_Problem description_:
Write out, character for character, the line containing "lowest photon energy" and all lines after it up to the end of the listing.

_Exercise input_:
| crystal | space group | theory | formation energy from the elements [eV atom⁻¹] |
|---|---|---|---|
| monoclinic Ni5O6 | Cm | r2SCAN+U+rVV10 | -1.05 |
| Lu2ReAl3 | P63/mmc | DFT-r2SCAN | -0.52 |
| tetragonal Sc10Zr5Ru10Ag9Si | I4 | DFT-PBEsol | -0.50 |
| monoclinic MnTa3O6 | C2/m | DFT-r2SCAN | -2.58 |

Calculated properties

indium gallium aluminum telluride InGa2Al3Te6, Cd atom occupying a Ga lattice site in a sheet, substituted fraction x = 1/6 | PBE (remark: doubtful) | ionization energy: 4.89 eV
scandium indium aluminum nitride ScInAl2N4 (No. 156), (11-20) surface plane, 6.6 Å thick layer | HSE06 | ionization energy: 5.43 eV
monoclinic InGaO3 (C2/m), (001) surface, 11.9 Å film | r2SCAN | ionization energy: 6.78 eV
(11-20) Al4As3Sb surface (No. 160), 4.1 Å thick layer | PBE | ionization energy: 5.49 eV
Simulation summary

r2SCAN meta-GGA run on Ca2La2Ni6H (Cm), no spin finished: volume = 16.9 Å^3/atom
HSE06 hybrid DFT run on Bi2O3 (bismuth sesquioxide) (I4/mmm, No. 139) finished: calculated band gap = 0.51 eV; vs expt.: Bi2O3 (α, monoclinic, P21/c): band gap 2.8 eV
r2SCAN+rVV10 run on Ba3P4 (Fdd2, No. 43) finished: volume = 29.8 Å^3/atom; vs expt.: volume 29.74 Å³/atom (diffraction)
r2SCAN meta-GGA run on BaMgSn (P4/nmm, No. 129) finished: formation energy per atom = -0.70 eV per atom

First-principles data

Calculations on wurtz-stannite AgCd2GaSe4 [Pmn21, No. 31] with mTASK yield a theoretical widest gap near the Fermi level of 1.904 eV and a theoretical gap between filled and empty levels of 1.904 eV. Measurements on it find a band gap of 1.7 eV (293 K, optical absorption edge).
Calculations on a neutral vacancy on the ruthenium sublattice (V_Ru) in RuCo4Ni2 [I4mm, No. 107] (35 atoms/cell) with DFT (r2SCAN) yield a mean outward shift of the defect site's first shell of neighbours of -0.073 Å and a largest shift of a host atom of 0.238 Å.
With hybrid DFT (HSE06), we obtain for substitutional antimony on the tellurium site (Sb_Te) (next to 2 Cd and 2 Hg) in Cd3HgSe2Te2 [Cm, No. 8] (1 in every 8 substituted) (remark: doubtful: it includes the strain energy of another functional's geometry) a substitution energy of 1.60 eV.
With PBEsol+D3(BJ), we obtain for Na3SeH [Pm-3m] a volume of 17.0 Å³ per atom.
Calculations on a sheet of NbTe5 [Cmcm, No. 63] (1-layer slab) with HSE06+D3(BJ) yield a density of states within about 0.2 eV of the Fermi level of 0.312 states/eV per atom.
Calculations on TiRhP [P-62m, No. 189] with DFT (r2SCAN) yield a theoretical band gap of 0.00 eV.
With DFT-PBEsol, we obtain for Ge substituting for Ga in Sr3Ir4Ga4 [I-42m] (1 in 12) a density of states within about 0.4 eV of the Fermi level of 0.550 states/eV per atom.
Calculations on InGaSe2 [C2/m] with HSE06+D3 yield a theoretical smallest direct gap of 1.521 eV.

[r2SCAN on r2SCAN+rVV10 geometries] bare Si0.5Ge0.5(100), with buckled dimers (p(2×2)), Si atom (in C4H12NSi; bonded to 2 C and N, and to Ge of the surface) of reacted SiMe2(NMe2)2 (split into C4H12NSi (on Ge and Si) and C2H6N (on Si)), coverage 0.82 per nm² (remark: one random arrangement of the alloy; other products may be lower): Bader charge of Si (ground state) = 2.13 e, Bader charge of Si (with the core hole, counting its charge) = 1.28 e, adsorbate's gain of Bader electrons with the core hole (which overstates the charge transfer) = 0.71
[ωB97M-V//ωB97X-D3(BJ)] the gas-phase dissociation Nb(NtBu)F3 → Nb(NtBu)F2 + F (remark: not checked against measurements): bond dissociation energy at 0 K = 6.15 eV
[GGA-PBEsol] (111)-oriented SrTiO3/CaZrO3 perovskite superlattice, 2 and 2 cation planes in turn, stress-free, space group R3, pseudocubic axes a ≤ b ≤ c, single domain at 0 K and fixed strain (remark: the same calculation in r2SCAN+rVV10 missed its lab check; the cell is polar, so this may be a frozen ferroelectric's response; omits the quantum motion that keeps real SrTiO3 non-polar): lowest principal static permittivity = 37.6, middle principal static permittivity = 40.4, highest principal static permittivity = 40.5
[r2SCAN+rVV10] one He atom on free-standing graphene with a Stone-Wales defect (remark: r2SCAN+rVV10 missed its lab check on the few such cases measured): energy relative to the free gas (at the transition state for passing through) = 5.45 eV, adsorption energy (in its physisorption well, negative if bound) = -0.017 eV, barrier to pass through the sheet from its physisorption well = 5.47 eV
DFT results

## Sr2MnO3Cl (space group P4/nmm), (100) surface, 3.9 Å film
DFT-LDA results
density of states within about 0.2 eV of the Fermi energy: 0.222 states/eV per atom
spin polarization P close to the Fermi level: 100 %
highest spin magnetic moment among all atomic sites: 3.536 μ_B

## Ag5Sn (space group C2/m, #12)
TPSS results
reflectance at 589 nm: 74.73 %
n(589 nm): 1.488
imaginary refractive index (589 nm): 4.167
n(193 nm): 1.070
imaginary refractive index (193 nm): 1.456

## La3NbO7 (space group Cmcm, #63)
GGA-PBEsol results
enthalpy of formation: -3.41 eV atom⁻¹

## CuMn2InSe4 (space group I-42m, #121), O_{i}^{×}, 32-atom cell
DFT-LDA results
net spin magnetization integrated over the cell: 0.000 μ_B
highest spin magnetic moment among all atomic sites: 4.414 μ_B

## Ca4GeTe3S2 (space group P1)
HSE results
lowest photon energy hν with α ≥ 10 μm⁻¹: 3.258 eV
reflectance at 589 nm: 21.87 %
imaginary refractive index (589 nm): 0.000
n(193 nm): 1.980
imaginary refractive index (193 nm): 1.861

## WMoS3Se (space group P2/m, #10), 2D form, 1 layer
TM results
remark: doubtful
VBM depth below vacuum: 5.47 eV

## Ba3SiO5 (space group I4/mcm), Zn substituting for Si, 1 in 4
HSE results
substitution energy: 9.67 eV

## Ba2AuCu (space group Amm2, #38), V_{Au}^{×}, 24-atom cell
r²SCAN results
greatest distance moved by any host atom: 0.275 Å

## Al3GaS4Se2 (space group Cm)
r²SCAN results
calculated density: 2.953 g/cm3
mean nearest-neighbor separation: 2.289 Å
unit-cell parameter a: 12.48 Å
lattice constant b: 6.856 Å
cell length c: 6.873 Å
β (conventional cell): 123.3 °

## HfPd8Al2 (0 0 1) surface (space group Immm, #71), 18.2 Å film
GGA-PBEsol results
work function: 4.81 eV

## La3InO3 (space group C2/m, #12), V_{La}^{×} (site 1 of 3), 28-atom cell, from the pure elements
r²SCAN results
energy of formation: 3.12 eV

## Ga2AlNP2 (space group I-4m2, #119)
r²SCAN results
calculated maximum gap around the Fermi energy: 1.047 eV
calculated energy separation between the highest filled and lowest empty states: 1.047 eV

## La4PdAg3 (space group Pmm2, #25), La_{i}^{×}, 32-atom cell, from the pure elements
r²SCAN results
energy of formation: 1.49 eV

## Ba2In2Bi2P (0 1 0) surface (space group C2/m, #12), 6.5 Å film
HSE results
calculated band gap Eg: 0.00 eV

## YIr3AlB (space group P63/mmc)
r²SCAN results
bulk modulus: 215 GPa

## CaSc4Zn5 (space group P4/mmm, #123)
GGA-PBEsol results
bulk modulus: 71 GPa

_Your response_:
lowest photon energy hν with α ≥ 10 μm⁻¹: 3.258 eV
reflectance at 589 nm: 21.87 %
imaginary refractive index (589 nm): 0.000
n(193 nm): 1.980
imaginary refractive index (193 nm): 1.861

## WMoS3Se (space group P2/m, #10), 2D form, 1 layer
TM results
remark: doubtful
VBM depth below vacuum: 5.47 eV

## Ba3SiO5 (space group I4/mcm), Zn substituting for Si, 1 in 4
HSE results
substitution energy: 9.67 eV

## Ba2AuCu (space group Amm2, #38), V_{Au}^{×}, 24-atom cell
r²SCAN results
greatest distance moved by any host atom: 0.275 Å

## Al3GaS4Se2 (space group Cm)
r²SCAN results
calculated density: 2.953 g/cm3
mean nearest-neighbor separation: 2.289 Å
unit-cell parameter a: 12.48 Å
lattice constant b: 6.856 Å
cell length c: 6.873 Å
β (conventional cell): 123.3 °

## HfPd8Al2 (0 0 1) surface (space group Immm, #71), 18.2 Å film
GGA-PBEsol results
work function: 4.81 eV

## La3InO3 (space group C2/m, #12), V_{La}^{×} (site 1 of 3), 28-atom cell, from the pure elements
r²SCAN results
energy of formation: 3.12 eV

## Ga2AlNP2 (space group I-4m2, #119)
r²SCAN results
calculated maximum gap around the Fermi energy: 1.047 eV
calculated energy separation between the highest filled and lowest empty states: 1.047 eV

## La4PdAg3 (space group Pmm2, #25), La_{i}^{×}, 32-atom cell, from the pure elements
r²SCAN results
energy of formation: 1.49 eV

## Ba2In2Bi2P (0 1 0) surface (space group C2/m, #12), 6.5 Å film
HSE results
calculated band gap Eg: 0.00 eV

## YIr3AlB (space group P63/mmc)
r²SCAN results
bulk modulus: 215 GPa

## CaSc4Zn5 (space group P4/mmm, #123)
GGA-PBEsol results
bulk modulus: 71 GPa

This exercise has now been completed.